» WHAT YOU SHOULD DO
Each entry that appears below should be restated word for word.

» DATA LISTING
Simulation summary

Ti₂GeC MAX phase was studied in PBE+D3, where its isotropic shear modulus equals 118 GPa, its isotropic Young's modulus equals 288 GPa, its isotropic Poisson's ratio equals 0.217, its elastic constant C11 equals 310 GPa, its elastic constant C12 equals 82.2 GPa and its elastic constant C13 equals 107 GPa.
NbFeSb in F-43m was studied in r²SCAN, at 300 K with vibrations, where its volume equals 17 Å³ per atom.
Within B3LYP, neodymium gallate in #62 (remark: 4f levels left out) is found to have a calculated least direct gap of 5.56 eV. When it is measured, the smallest direct gap is 6.29 eV (generalized ellipsometry).
Within r²SCAN, corrected for spin-orbit coupling, ZrSnS₃ in #62 is found to have a calculated least direct gap of 1.26 eV. When it is measured, the band gap is 1.21 eV (powder, optical measurement).
HgCl in I4/mmm was studied in B3LYP, where its lattice constant a equals 4.908 Å and its lattice constant c equals 11.139 Å. Experiment gives it a = 4.46, c = 10.91 Å (HgCl type).
C15 YIr₂ in #227 was studied in BEEF-vdW, with its ensemble's spread, where its formation energy equals -0.8 eV per atom. Measurements on YIr2 (Fd-3m) find a formation enthalpy of -178 kJ/mol (give or take 0.029, by direct-synthesis calorimetry).
Within RPBE, cesium manganese bromide in #194 is found to have a calculated least direct gap of 2.51 eV.
calcium hexaboride in #221 was studied in vdW-DF2, where its elastic constant C33 equals 420 GPa, its elastic constant C44 equals 43.7 GPa and its elastic constant C66 equals 43.7 GPa.
Within r²SCAN-L, ZrCl4 in P2/c is found to have a formation energy of -2.0 eV per atom. As measured, it has a formation enthalpy of -980.5 kJ/mol, or -2.032 eV/atom (single crystal, 298 K).
B2 LaAg was studied in BEEF-vdW, where its elastic constant C33 equals 57.8 GPa, its elastic constant C44 equals 22.3 GPa and its elastic constant C66 equals 22.3 GPa. Experiment gives it a C44 of 20.9 GPa (270 K, elastic constant measurement).
cesium silver bismuth chloride double perovskite in #225 was studied in revPBE, where its elastic constant C33 equals 19.5 GPa, its elastic constant C44 equals 7.1 GPa and its elastic constant C66 equals 7.1 GPa. When it is measured, the C44 is 8.55 GPa (single crystal, 293 K, Brillouin light scattering).
spherocobaltite (cobalt carbonate) was studied in r²SCANh, where its formation energy equals -1.5 eV per atom. When it is measured, the formation enthalpy is -713 kJ/mol (298 K).
defect chalcopyrite zinc indium telluride was studied in HSE06 hybrid DFT, where its lattice constant a equals 6.202 Å and its lattice constant c equals 12.493 Å. In experiments on it, a = 6.122, c = 12.24 Å (defect chalcopyrite, 298 K).
perovskite YTiO₃ was studied in PBE0 (remark: the highest polar mode's), where its TO phonon at Γ equals 561 cm⁻¹.
NiPS3 in C2/m was studied in r²SCAN0, where its calculated least direct gap equals 4.45 eV. Experiment gives it an optical gap of 1.6 eV (monoclinic).
Within LC-ωPBE, Y3Sc2Al3O12 in Ia-3d (on the r2SCAN structure) is found to have a calculated band gap of 11.7 eV. In experiments on Y3Sc2Al3O12 (Ia-3d), the band gap is 6.0 eV (garnet, 298 K).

» TASK ANSWER
Simulation summary

Ti₂GeC MAX phase was studied in PBE+D3, where its isotropic shear modulus equals 118 GPa, its isotropic Young's modulus equals 288 GPa, its isotropic Poisson's ratio equals 0.217, its elastic constant C11 equals 310 GPa, its elastic constant C12 equals 82.2 GPa and its elastic constant C13 equals 107 GPa.
NbFeSb in F-43m was studied in r²SCAN, at 300 K with vibrations, where its volume equals 17 Å³ per atom.
Within B3LYP, neodymium gallate in #62 (remark: 4f levels left out) is found to have a calculated least direct gap of 5.56 eV. When it is measured, the smallest direct gap is 6.29 eV (generalized ellipsometry).
Within r²SCAN, corrected for spin-orbit coupling, ZrSnS₃ in #62 is found to have a calculated least direct gap of 1.26 eV. When it is measured, the band gap is 1.21 eV (powder, optical measurement).
HgCl in I4/mmm was studied in B3LYP, where its lattice constant a equals 4.908 Å and its lattice constant c equals 11.139 Å. Experiment gives it a = 4.46, c = 10.91 Å (HgCl type).
C15 YIr₂ in #227 was studied in BEEF-vdW, with its ensemble's spread, where its formation energy equals -0.8 eV per atom. Measurements on YIr2 (Fd-3m) find a formation enthalpy of -178 kJ/mol (give or take 0.029, by direct-synthesis calorimetry).
Within RPBE, cesium manganese bromide in #194 is found to have a calculated least direct gap of 2.51 eV.
calcium hexaboride in #221 was studied in vdW-DF2, where its elastic constant C33 equals 420 GPa, its elastic constant C44 equals 43.7 GPa and its elastic constant C66 equals 43.7 GPa.
Within r²SCAN-L, ZrCl4 in P2/c is found to have a formation energy of -2.0 eV per atom. As measured, it has a formation enthalpy of -980.5 kJ/mol, or -2.032 eV/atom (single crystal, 298 K).
B2 LaAg was studied in BEEF-vdW, where its elastic constant C33 equals 57.8 GPa, its elastic constant C44 equals 22.3 GPa and its elastic constant C66 equals 22.3 GPa. Experiment gives it a C44 of 20.9 GPa (270 K, elastic constant measurement).
cesium silver bismuth chloride double perovskite in #225 was studied in revPBE, where its elastic constant C33 equals 19.5 GPa, its elastic constant C44 equals 7.1 GPa and its elastic constant C66 equals 7.1 GPa. When it is measured, the C44 is 8.55 GPa (single crystal, 293 K, Brillouin light scattering).
spherocobaltite (cobalt carbonate) was studied in r²SCANh, where its formation energy equals -1.5 eV per atom. When it is measured, the formation enthalpy is -713 kJ/mol (298 K).
defect chalcopyrite zinc indium telluride was studied in HSE06 hybrid DFT, where its lattice constant a equals 6.202 Å and its lattice constant c equals 12.493 Å. In experiments on it, a = 6.122, c = 12.24 Å (defect chalcopyrite, 298 K).
perovskite YTiO₃ was studied in PBE0 (remark: the highest polar mode's), where its TO phonon at Γ equals 561 cm⁻¹.
NiPS3 in C2/m was studied in r²SCAN0, where its calculated least direct gap equals 4.45 eV. Experiment gives it an optical gap of 1.6 eV (monoclinic).
Within LC-ωPBE, Y3Sc2Al3O12 in Ia-3d (on the r2SCAN structure) is found to have a calculated band gap of 11.7 eV. In experiments on Y3Sc2Al3O12 (Ia-3d), the band gap is 6.0 eV (garnet, 298 K).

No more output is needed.